Item 3.           Source and Amount of Funds or Other Consideration.
                  -------------------------------------------------

         Not applicable.

Item 4.           Purpose of Transaction.
                  ----------------------

         On January 20, 2005, Mr. Jurick obtained a $16.0 million loan from a
foreign financial institution. This 90 day loan is subject to extension by Mr.
Jurick for an additional 90 days, is guaranteed by a third party unaffiliated
with Emerson and is secured by a pledge by Mr. Jurick of approximately 10
million shares of Common Stock of the Company owned by Mr. Jurick (approximately
37% of the Company's outstanding common stock with a current market value of
approximately $36.0 million). A significant portion of the loan was used by Mr.
Jurick to satisfy in full the previously disclosed judgment in favor of Petra
Stelling. All outstanding litigation between Mr. Jurick and Ms. Stelling has
been terminated.

Item 5.           Interest in Securities of the Issuer.
                  ------------------------------------

         As of January 25, 2005, there were 27,103,164 shares of Common Stock
issued and outstanding. As of such date, Mr. Jurick beneficially owned
10,265,576 shares of Common Stock, or approximately 37.9% of the total
outstanding Common Stock, of which 10,015,476 shares of Common Stock were
pledged by Mr. Jurick in connection with the loan described in Item 4. Mr.
Jurick has sole voting power with respect to all of these shares of Common
Stock. Mr. Jurick has sole power to dispose or direct the disposition of 250,100
shares of Common Stock. Mr. Jurick's ability to dispose or direct the
disposition of the remaining shares of Common Stock is subject to the pledge set
forth in Item 4. Except as described in Items 4 and 5, Mr. Jurick does not have
shared power to vote or direct the vote or shared power to dispose or direct the
disposition of any shares of Common Stock. Mr. Jurick's beneficial ownership
excludes 200,000 shares of Common Stock issuable upon exercise of options owned
by Mr. Jurick that are not exercisable within 60 days of the date of this
Schedule 13D.

         Except as described in Item 4 above, Mr. Jurick has not effected any
transactions in the Common Stock during the past 60 days.

         No other person is known to Mr. Jurick to have the right to receive or
power to direct dividends from, or proceeds from the sale of, shares of Common
Stock beneficially owned by Mr. Jurick, except as described in Item 4 above.

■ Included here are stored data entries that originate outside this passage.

Relaxed structures: Pnma Ir2Si(001) on Pm-3m ThTe(110)

1 cell of Ir2Si(001) on 1 of ThTe(110), with [010] along [001]; the film is strained by +3.5% and −3.1% in the plane and +0.2% along its normal. The learned potential PET-MAD placed the film on the substrate, for up to three pairs of terminations. DFT then relaxed up to 6 Å on each side of the interface, with the rest of the substrate held and the rest of the film rigid, and the same atoms of each slab alone.

The interface (16 Ir, 8 Si, 5 Te and 5 Th atoms), relaxed in r2SCAN+rVV10:
34
Lattice="3.852 0 0 0 5.4475 0 0 0 40.32" pbc="T T F"
Te 1.916 2.73 6.624
Th 3.838 0.008 6.962
Th 3.847 2.727 9.44
Te 1.92 0.001 9.498
Th 0 0 12.177
Te 1.926 2.724 12.177
Te 1.926 0 14.889
Th 0.002 2.734 14.883
Te 1.929 2.623 17.4
Th 0.004 5.394 17.997
Ir 1.93 3.978 19.684
Si 1.93 0.867 20.211
Ir 0.004 2.136 20.579
Ir 0.004 4.961 21.446
Si 1.93 3.68 22.208
Ir 1.93 1.279 22.529
Ir 0.004 3.058 23.583
Si 0.004 0.615 23.838
Ir 1.93 4.737 24.57
Ir 1.931 2.04 25.316
Si 0.004 3.326 26.056
Ir 0.003 0.321 26.302
Ir 1.93 4.011 27.402
Si 1.93 1.004 27.641
Ir 0.003 2.289 28.387
Ir 0.004 5.038 29.108
Si 1.93 3.727 29.854
Ir 1.931 1.279 30.137
Ir 0.004 3.073 31.143
Si 0.005 0.617 31.426
Ir 1.93 4.729 32.223
Ir 1.932 2.127 32.995
Si 0.006 3.514 33.55
Ir 0.004 0.478 33.756

The strained slab of Pnma Ir2Si(001) alone (16 Ir and 8 Si atoms), relaxed in r2SCAN+rVV10:
24
Lattice="3.852 0 0 0 5.4475 0 0 0 26.88" pbc="T T F"
Ir 1.931 3.938 6.509
Si 1.931 0.899 6.681
Ir 0.005 2.209 7.264
Ir 0.004 5.039 8.077
Si 1.93 3.72 8.838
Ir 1.931 1.286 9.109
Ir 0.004 3.068 10.161
Si 0.004 0.629 10.42
Ir 1.93 4.759 11.161
Ir 1.931 2.047 11.906
Si 0.004 3.334 12.646
Ir 0.003 0.329 12.892
Ir 1.93 4.018 13.992
Si 1.93 1.011 14.231
Ir 0.003 2.297 14.977
Ir 0.004 5.045 15.698
Si 1.93 3.735 16.444
Ir 1.931 1.286 16.727
Ir 0.004 3.08 17.733
Si 0.005 0.625 18.016
Ir 1.93 4.737 18.813
Ir 1.932 2.135 19.585
Si 0.006 3.522 20.14
Ir 0.004 0.486 20.346
Relaxed crystal structures

ScTi2C2N (I4/mmm), relaxed in r2SCAN:
{"group": "I4/mmm", "cell": {"a": 3.09, "c": 13.272}, "sites": [["Sc", "2a", 0, 0, 0], ["N", "2b", 0, 0, 0.5], ["Ti", "4e", 0, 0, 0.332], ["C", "4e", 0, 0, 0.1706]]}

ScTi2C2N (P3m1), relaxed in r2SCAN:
{"group": "P3m1", "cell": {"a": 3.095, "c": 7.648}, "sites": [["Sc", "1a", 0, 0, 0], ["N", "1b", "1/3", "2/3", 0.1777], ["Ti", "1c", "2/3", "1/3", 0.3366], ["C", "1a", 0, 0, 0.4928], ["Ti", "1b", "1/3", "2/3", 0.6627], ["C", "1c", "2/3", "1/3", 0.8177]]}

LiTi3CN3 (Pm-3m), relaxed in r2SCAN:
{"group": "Pm-3m", "cell": {"a": 4.206}, "sites": [["Li", "1a", 0, 0, 0], ["C", "1b", 0.5, 0.5, 0.5], ["Ti", "3c", 0, 0.5, 0.5], ["N", "3d", 0.5, 0, 0]]}

CaTi2CN2 (P-3m1), relaxed in r2SCAN:
{"group": "P-3m1", "cell": {"a": 3.098, "c": 7.973}, "sites": [["Ca", "1a", 0, 0, 0], ["N", "2d", "1/3", "2/3", 0.2022], ["Ti", "2d", "2/3", "1/3", 0.3412], ["C", "1b", 0, 0, 0.5]]}

Ti2N2Se (P63/mmc), relaxed in r2SCAN:
{"group": "P6_3/mmc", "cell": {"a": 3.426, "c": 12.571}, "sites": [["Ti", "4f", "1/3", "2/3", 0.0946], ["N", "4f", "1/3", "2/3", 0.5661], ["Se", "2b", 0, 0, 0.25]]}

Ti15TaN16S8 (P3m1), relaxed in r2SCAN:
{"group": "P3m1", "cell": {"a": 6.799, "c": 12.125}, "sites": [["Ta", "1c", "2/3", "1/3", 0.1026], ["Ti", "3d", 0.1675, 0.8325, 0.0993], ["Ti", "1c", "2/3", "1/3", 0.4048], ["Ti", "3d", 0.1659, 0.8341, 0.4023], ["Ti", "1b", "1/3", "2/3", 0.599], ["Ti", "3d", 0.8335, 0.1665, 0.5999], ["Ti", "1b", "1/3", "2/3", 0.8997], ["Ti", "3d", 0.8343, 0.1657, 0.8982], ["N", "1c", "2/3", "1/3", 0.5697], ["N", "3d", 0.1666, 0.8334, 0.5687], ["N", "1c", "2/3", "1/3", 0.9321], ["N", "3d", 0.1661, 0.8339, 0.9318], ["N", "1b", "1/3", "2/3", 0.0673], ["N", "3d", 0.8338, 0.1662, 0.068], ["N", "1b", "1/3", "2/3", 0.4311], ["N", "3d", 0.8329, 0.1671, 0.4325], ["S", "1a", 0, 0, 0.2506], ["S", "3d", 0.4996, 0.5004, 0.2484], ["S", "1a", 0, 0, 0.7504], ["S", "3d", 0.4998, 0.5002, 0.7505]]}

ScTi15N16S8 (P3m1), relaxed in r2SCAN:
{"group": "P3m1", "cell": {"a": 6.79, "c": 12.188}, "sites": [["Sc", "1c", "2/3", "1/3", 0.1102], ["Ti", "3d", 0.1655, 0.8345, 0.0976], ["Ti", "1c", "2/3", "1/3", 0.4013], ["Ti", "3d", 0.1669, 0.8331, 0.401], ["Ti", "1b", "1/3", "2/3", 0.6015], ["Ti", "3d", 0.8333, 0.1667, 0.6011], ["Ti", "1b", "1/3", "2/3", 0.8997], ["Ti", "3d", 0.8328, 0.1672, 0.9003], ["N", "1c", "2/3", "1/3", 0.5689], ["N", "3d", 0.1662, 0.8338, 0.5692], ["N", "1c", "2/3", "1/3", 0.9283], ["N", "3d", 0.1683, 0.8317, 0.9289], ["N", "1b", "1/3", "2/3", 0.0675], ["N", "3d", 0.8414, 0.1586, 0.0663], ["N", "1b", "1/3", "2/3", 0.4355], ["N", "3d", 0.8331, 0.1669, 0.4338], ["S", "1a", 0, 0, 0.2549], ["S", "3d", 0.4974, 0.5026, 0.2548], ["S", "1a", 0, 0, 0.7499], ["S", "3d", 0.5, 0.5, 0.7484]]}

MgTi2CN2 (P-3m1), relaxed in PBEsol:
{"group": "P-3m1", "cell": {"a": 3.009, "c": 7.471}, "sites": [["Mg", "1a", 0, 0, 0], ["N", "2d", "1/3", "2/3", 0.1796], ["Ti", "2d", "2/3", "1/3", 0.33], ["C", "1b", 0, 0, 0.5]]}

MgTi2CN2 (P-3m1), relaxed in r2SCAN:
{"group": "P-3m1", "cell": {"a": 3.026, "c": 14.988}, "sites": [["Ti", "1a", 0, 0, 0], ["N", "2d", "1/3", "2/3", 0.076], ["Mg", "2d", "2/3", "1/3", 0.1657], ["N", "2c", 0, 0, 0.2553], ["Ti", "2d", "1/3", "2/3", 0.3306], ["C", "2d", "2/3", "1/3", 0.4162], ["Ti", "1b", 0, 0, 0.5]]}

MgTi2CN2 (P-3m1), relaxed in r2SCAN:
{"group": "P-3m1", "cell": {"a": 3.027, "c": 37.431}, "sites": [["C", "1a", 0, 0, 0], ["Ti", "2d", "1/3", "2/3", 0.0336], ["C", "2d", "2/3", "1/3", 0.0671], ["Ti", "2c", 0, 0, 0.1007], ["C", "2d", "1/3", "2/3", 0.1343], ["Ti", "2d", "2/3", "1/3", 0.1685], ["N", "2c", 0, 0, 0.1986], ["Mg", "2d", "1/3", "2/3", 0.2345], ["N", "2d", "2/3", "1/3", 0.2704], ["Ti", "2c", 0, 0, 0.3009], ["N", "2d", "1/3", "2/3", 0.3313], ["Mg", "2d", "2/3", "1/3", 0.3672], ["N", "2c", 0, 0, 0.4032], ["Ti", "2d", "1/3", "2/3", 0.4336], ["N", "2d", "2/3", "1/3", 0.464], ["Mg", "1b", 0, 0, 0.5]]}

Item 7.           Material to be Filed as Exhibits.
                  --------------------------------

                  None


                                      -3-


                                    SIGNATURE

                  After reasonable inquiry and to the best of the undersigned's
knowledge and belief, the undersigned hereby certifies that the information set
forth in this statement is true, complete and correct.


January 31, 2005


                                             /s/ Geoffrey P. Jurick
                                             ----------------------
                                             Geoffrey P. Jurick


Attention: Intentional misstatements or omissions of fact constitute Federal
criminal violations (See 18 U.S.C. 1001).